Neil Gaiman had a live question and answer session about The Doctor’s Wife with full transcript available here. While it is really not up to Gaiman to resolve this issue, he was asked about his view of the limitation to thirteen regenerations:
Question: If there are dozens of new control rooms that the doctor hadn’t even seen, does this mean that the plan is to just keep going with the regenerations and ignore the rule of 13 bodies? @Acey90
Gaiman: It’s interesting, that rule. It was obviously bendable to begin with (the Time Lords gave the Master a whole new round of regenerations). So I’ve always thought that it was more a law like a speed limit is a law than like Gravity is a law.
And if there are no longer any police to make you observe the speed limit, you can drive as fast as you like. Although it’s a lot more dangerous.

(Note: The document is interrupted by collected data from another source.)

First-principles data

Y₃NTe₃ (space group P2₁/c)
functional: r2SCAN+rVV10
rigidity modulus: 24 GPa
Young's modulus of elasticity: 62 GPa

La₄HfTiNb₂O₆N₆ (space group P1)
functional: r2SCAN
rigidity modulus: 88 GPa
Young's modulus of elasticity: 225 GPa

Co₃AlO₆ (cobalt aluminum oxide) (space group R3)
functional: r2SCAN
rigidity modulus: 165 GPa
Young's modulus of elasticity: 412 GPa

Sr₂PtIn₂As₃ (strontium platinum indium arsenide) (space group P6̄m2)
functional: r2SCAN
rigidity modulus: 31 GPa
Young's modulus of elasticity: 80 GPa

LiCr(TeO3)2 (space group P3)
functional: r2SCAN+U
rigidity modulus: 29 GPa
Young's modulus of elasticity: 73 GPa

SrC₃I (space group P2₁/m)
functional: r2SCAN
rigidity modulus: 41 GPa
Young's modulus of elasticity: 97 GPa

intermetallic HfPt₃Cu₂Be₁₂ (space group Imm2)
functional: PBEsol
rigidity modulus: 128 GPa
Young's modulus of elasticity: 308 GPa

DyYO₂S (space group P3m1)
functional: r2SCAN
rigidity modulus: 72 GPa
Young's modulus of elasticity: 182 GPa

intermetallic Sc₄Tc₃Ni (space group Im3̄m)
functional: r2SCAN
rigidity modulus: 37 GPa
Young's modulus of elasticity: 103 GPa

Zr₂RuGe₂ (zirconium ruthenium germanide) (space group C2/m)
functional: r2SCAN
rigidity modulus: 80 GPa
Young's modulus of elasticity: 204 GPa

LiLa₂VO₆ (lithium lanthanum vanadium oxide) (space group P1̄)
functional: r2SCAN
rigidity modulus: 44 GPa
Young's modulus of elasticity: 116 GPa

Nb3TeBr3Cl4 (space group P3m1)
functional: r2SCAN+rVV10
rigidity modulus: 16 GPa
Young's modulus of elasticity: 39 GPa

Sc₂HfN₃ (scandium hafnium nitride) (space group Immm)
functional: r2SCAN
rigidity modulus: 184 GPa
Young's modulus of elasticity: 439 GPa

intermetallic Cu₄Zn₅Al (space group P4/m)
functional: r2SCAN
rigidity modulus: 43 GPa
Young's modulus of elasticity: 117 GPa

Cu₂CdP₈ (copper cadmium phosphide) (space group P1̄)
functional: r2SCAN+rVV10
rigidity modulus: 41 GPa
Young's modulus of elasticity: 106 GPa

BiCoTeO₆ (space group P3̄1c)
functional: r2SCAN+U
rigidity modulus: 76 GPa
Young's modulus of elasticity: 198 GPa

intermetallic Mo₃Bi₂ (space group I4/mmm)
functional: r2SCAN
rigidity modulus: 23 GPa
Young's modulus of elasticity: 61 GPa

Hf₅Si₃B (space group P6₃/mcm)
functional: PBEsol
rigidity modulus: 110 GPa
Young's modulus of elasticity: 269 GPa

intermetallic Ti₄V₃Co (space group Im3̄m)
functional: r2SCAN
rigidity modulus: 49 GPa
Young's modulus of elasticity: 128 GPa

CsRbHfO₃ (cesium rubidium hafnium oxide) (space group P2₁/m)
functional: r2SCAN
rigidity modulus: 21 GPa
Young's modulus of elasticity: 56 GPa

CuCd₂GaSe₄ (copper cadmium gallium selenide) (space group I4̄2m)
functional: r2SCAN
rigidity modulus: 21 GPa
Young's modulus of elasticity: 56 GPa

PaOs2 (space group Cmc21)
functional: r2SCAN
rigidity modulus: 56 GPa
Young's modulus of elasticity: 157 GPa

Sm₂IrO₆ (samarium iridium oxide) (space group I4₁/a)
functional: r2SCAN
rigidity modulus: 59 GPa
Young's modulus of elasticity: 153 GPa

MgBeSi (magnesium beryllium silicide) (space group P6₃/mmc)
functional: r2SCAN
rigidity modulus: 51 GPa
Young's modulus of elasticity: 125 GPa

K2Te2 (space group Pbam)
functional: r2SCAN+rVV10
rigidity modulus: 12 GPa
Young's modulus of elasticity: 29 GPa

Sr2PbTi4SnO12 (space group Pmm2)
functional: r2SCAN
rigidity modulus: 44 GPa
Young's modulus of elasticity: 109 GPa

K2Sn2O3 (space group C2/m)
functional: r2SCAN+rVV10
rigidity modulus: 21 GPa
Young's modulus of elasticity: 52 GPa

TiCoB₄ (titanium cobalt boride) (space group Pbam)
functional: r2SCAN
rigidity modulus: 170 GPa
Young's modulus of elasticity: 419 GPa

Sc2PS (space group R-3m)
functional: PBEsol
rigidity modulus: 70 GPa
Young's modulus of elasticity: 172 GPa

Sc₇ZrO₄ (scandium zirconium oxide) (space group R3m)
functional: PBEsol
rigidity modulus: 48 GPa
Young's modulus of elasticity: 127 GPa

Pb₃Lu₂O₆ (lead lutetium oxide) (space group R3̄c)
functional: r2SCAN
rigidity modulus: 23 GPa
Young's modulus of elasticity: 62 GPa

PdSnTe (palladium tin telluride) (space group P2₁3)
functional: r2SCAN+rVV10
rigidity modulus: 36 GPa
Young's modulus of elasticity: 95 GPa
Li2VO2(PO4) in Pna2_1 was studied in r2SCAN (remark: signs depend on the cell's orientation), where its r42 equals 2.37 pm/V, its r23 equals 2.09 pm/V, its r13 equals -1.78 pm/V, its r51 equals -1.71 pm/V and its r33 equals 0.96 pm/V.
Within r2SCAN, Na5Nd4Ge4O16F in I-4 (remark: signs depend on the cell's orientation) is found to have a r63 of 0.63 pm/V, a r41 of 0.26 pm/V, a r13 of -0.25 pm/V and a r51 of 0.23 pm/V.
Within r2SCAN, LAMOX in P1 (remark: signs depend on the cell's orientation) is found to have a r33 of 1.03 pm/V, a r62 of -1.02 pm/V, a r53 of -0.71 pm/V, a r32 of -0.58 pm/V, a r61 of 0.52 pm/V and a r51 of 0.06 pm/V.
Y4Al4O11 in P1 was studied in r2SCAN (remark: signs depend on the cell's orientation), where its r32 equals 0.68 pm/V, its r63 equals -0.64 pm/V, its r52 equals -0.62 pm/V, its r42 equals -0.47 pm/V, its r53 equals -0.42 pm/V and its r41 equals -0.41 pm/V.
Within r2SCAN and r2SCAN+rVV10, SnSb2Se5 in P1 (remark: signs depend on the cell's orientation) is found to have a r23 of 9.01 pm/V, a r33 of 7.84 pm/V, a r42 of 5.76 pm/V, a r11 of -2.68 pm/V, a r21 of 2.66 pm/V and a r43 of 2.58 pm/V.
Within r2SCAN, AgMgPO4 in I-4 (remark: signs depend on the cell's orientation) is found to have a r13 of 3.08 pm/V, a r51 of 2.32 pm/V, a r63 of -0.66 pm/V and a r41 of -0.53 pm/V.
Within r2SCAN, CsNdP4O12 in P21 (remark: signs depend on the cell's orientation) is found to have a r61 of -0.01 pm/V and a r52 of 0.00 pm/V.
K3LiP2O7 in C222_1 was studied in r2SCAN (remark: signs depend on the cell's orientation), where its r41 equals 0.28 pm/V, its r52 equals -0.19 pm/V and its r63 equals 0.15 pm/V.
Within r2SCAN, AgZn2BO4 in I-42m (remark: signs depend on the cell's orientation) is found to have a r63 of -2.22 pm/V and a r41 of -2.05 pm/V.
Within r2SCAN, Ag2ZnSiS4 in Pmn21 (remark: signs depend on the cell's orientation) is found to have a r33 of -2.72 pm/V, a r23 of 1.58 pm/V, a r42 of 1.23 pm/V, a r51 of 1.22 pm/V and a r13 of 0.68 pm/V.
Within r2SCAN, InAlN2 in I-42d (remark: signs depend on the cell's orientation) is found to have a r41 of 0.76 pm/V and a r63 of 0.65 pm/V.
Within r2SCAN and r2SCAN+rVV10, BaSrSeS in R3m (remark: signs depend on the cell's orientation) is found to have a r51 of 0.15 pm/V, a r13 of 0.09 pm/V, a r22 of -0.05 pm/V and a r33 of -0.02 pm/V.
Within r2SCAN, Na3La2(BO3)3 in Amm2 (remark: signs depend on the cell's orientation) is found to have a r33 of -2.53 pm/V, a r51 of 1.94 pm/V, a r13 of 1.62 pm/V, a r23 of 1.19 pm/V and a r42 of 0.32 pm/V.
γ-triphosphorus pentanitride in Imm2 was studied in r2SCAN (remark: signs depend on the cell's orientation), where its r33 equals 2.10 pm/V, its r23 equals 1.90 pm/V, its r42 equals 1.74 pm/V, its r51 equals -0.58 pm/V and its r13 equals 0.54 pm/V.
Ba3B6O11F2 in P2_1 was studied in r2SCAN (remark: signs depend on the cell's orientation), where its r22 equals -1.34 pm/V, its r61 equals 0.77 pm/V, its r12 equals 0.58 pm/V, its r32 equals 0.51 pm/V, its r63 equals 0.50 pm/V and its r41 equals 0.40 pm/V.
Within r2SCAN, lithium fluoroborate in P3_121 (remark: signs depend on the cell's orientation) is found to have a r41 of 0.06 pm/V and a r11 of -0.05 pm/V.
MgGaAlO4 in P4122 was studied in r2SCAN (remark: signs depend on the cell's orientation), where its r41 equals 0.03 pm/V.
Within r2SCAN, YAl3N4 in Cm (remark: signs depend on the cell's orientation) is found to have a r62 of 0.35 pm/V, a r21 of 0.31 pm/V, a r13 of -0.25 pm/V and a r51 of -0.11 pm/V.
Cu2InGaS4 in I-4 was studied in r2SCAN (remark: signs depend on the cell's orientation), where its r41 equals 1.70 pm/V, its r63 equals 1.64 pm/V, its r51 equals 1.33 pm/V and its r13 equals 1.24 pm/V.
Within r2SCAN, potassium hexafluorotitanate(IV) in P6_3mc (remark: signs depend on the cell's orientation) is found to have a r13 of -0.62 pm/V, a r51 of 0.23 pm/V and a r33 of -0.17 pm/V.
CaCu2SiSe4 in I-42m was studied in r2SCAN (remark: signs depend on the cell's orientation), where its r41 equals 2.68 pm/V and its r63 equals 1.31 pm/V.
Within r2SCAN and r2SCAN+rVV10, MgCdSe2 in Cm (remark: signs depend on the cell's orientation) is found to have a r11 of 2.58 pm/V, a r42 of -2.13 pm/V, a r23 of -2.05 pm/V, a r31 of -1.29 pm/V, a r53 of -1.24 pm/V and a r62 of -1.07 pm/V.
ScInTe3 in Cmc2_1 was studied in r2SCAN and r2SCAN+rVV10 (remark: signs depend on the cell's orientation), where its r33 equals 3.65 pm/V, its r51 equals -3.60 pm/V, its r23 equals -3.36 pm/V, its r13 equals -2.30 pm/V and its r42 equals -1.91 pm/V.
SrAg2SiSe3S in P1 was studied in r2SCAN and r2SCAN+rVV10 (remark: signs depend on the cell's orientation), where its r11 equals -1.93 pm/V, its r43 equals 1.62 pm/V, its r22 equals -1.59 pm/V, its r32 equals 1.53 pm/V, its r53 equals 1.09 pm/V and its r21 equals 0.97 pm/V.
BeCN2 in Cm was studied in r2SCAN and r2SCAN+rVV10 (remark: signs depend on the cell's orientation), where its r42 equals -4.94 pm/V, its r23 equals -4.19 pm/V, its r33 equals 3.23 pm/V, its r11 equals -2.62 pm/V, its r62 equals 1.76 pm/V and its r21 equals 1.11 pm/V.
Zn4P6N12Te in I-43m was studied in r2SCAN (remark: signs depend on the cell's orientation), where its r41 equals -0.77 pm/V.
Hf3ZrO8 in P1 was studied in r2SCAN (remark: signs depend on the cell's orientation), where its r32 equals -7.11 pm/V, its r22 equals 6.75 pm/V, its r12 equals -2.41 pm/V, its r43 equals -1.93 pm/V, its r61 equals -1.22 pm/V and its r33 equals -0.27 pm/V.
TaRuSb in F-43m was studied in r2SCAN (remark: signs depend on the cell's orientation), where its r41 equals -1.53 pm/V.
Within r2SCAN and r2SCAN+rVV10, InAl2As3 in Cc (remark: signs depend on the cell's orientation) is found to have a r33 of -2.00 pm/V, a r21 of -1.42 pm/V, a r62 of -1.36 pm/V, a r11 of 1.28 pm/V, a r23 of 0.97 pm/V and a r42 of 0.96 pm/V.
Within r2SCAN, Ca4Ti4GeSi3O20 in P1 (remark: signs depend on the cell's orientation) is found to have a r22 of -31.2 pm/V, a r21 of 15.8 pm/V, a r62 of 11.9 pm/V, a r12 of -11.2 pm/V, a r61 of -6.57 pm/V and a r11 of 6.40 pm/V.
AgGaSeS in Cc was studied in r2SCAN (remark: signs depend on the cell's orientation), where its r11 equals -0.30 pm/V, its r21 equals 0.19 pm/V, its r62 equals 0.18 pm/V and its r33 equals -0.11 pm/V.
Within r2SCAN, Zn2SeS in P-4m2 (remark: signs depend on the cell's orientation) is found to have a r51 of -2.09 pm/V and a r13 of -2.08 pm/V.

And that’s my opinion. As to what Mr Moffat thinks, he may either have a plan, or he may figure it’s not his problem, but is one for eight or ten years down the line.
Doctor Who’s top eleven catch phrases for the eleventh Doctor are presented in the video above.
[The Torchwood video previously posted has been taken off of You Tube. The trailer can still be seen at the Starz site.]
Torchwood: Miracle Day premiers on July 8. Trailers started to get released last week, and I’m sure more promotional material will become available. Episode names have been released (subject to change). Star Trek fans are also expressing interest in the series as it includes former Star Trek actors John De Lancie and Nana Visitor. There are also reports that Eliza Dushku will be staring in a web series entitled Torchwood: Web of Lies to coincide with Miracle Day.
Many additional trailers for upcoming series were made publicly available, and others with private links were distributed to bloggers. I’m sure I’ll be talking about upcoming shows more over the next few months. Above is the trailer for the J.J. Abrams show, Alcatraz. Abrams discussed the show further here. It looks like Alcatraz is to the conventional prison shows as Lost was to island shows such as Gilligan’s Island.
Star Tours has reopened at Disney’s Hollywood Studios. Above are some highlights of the grand reopening.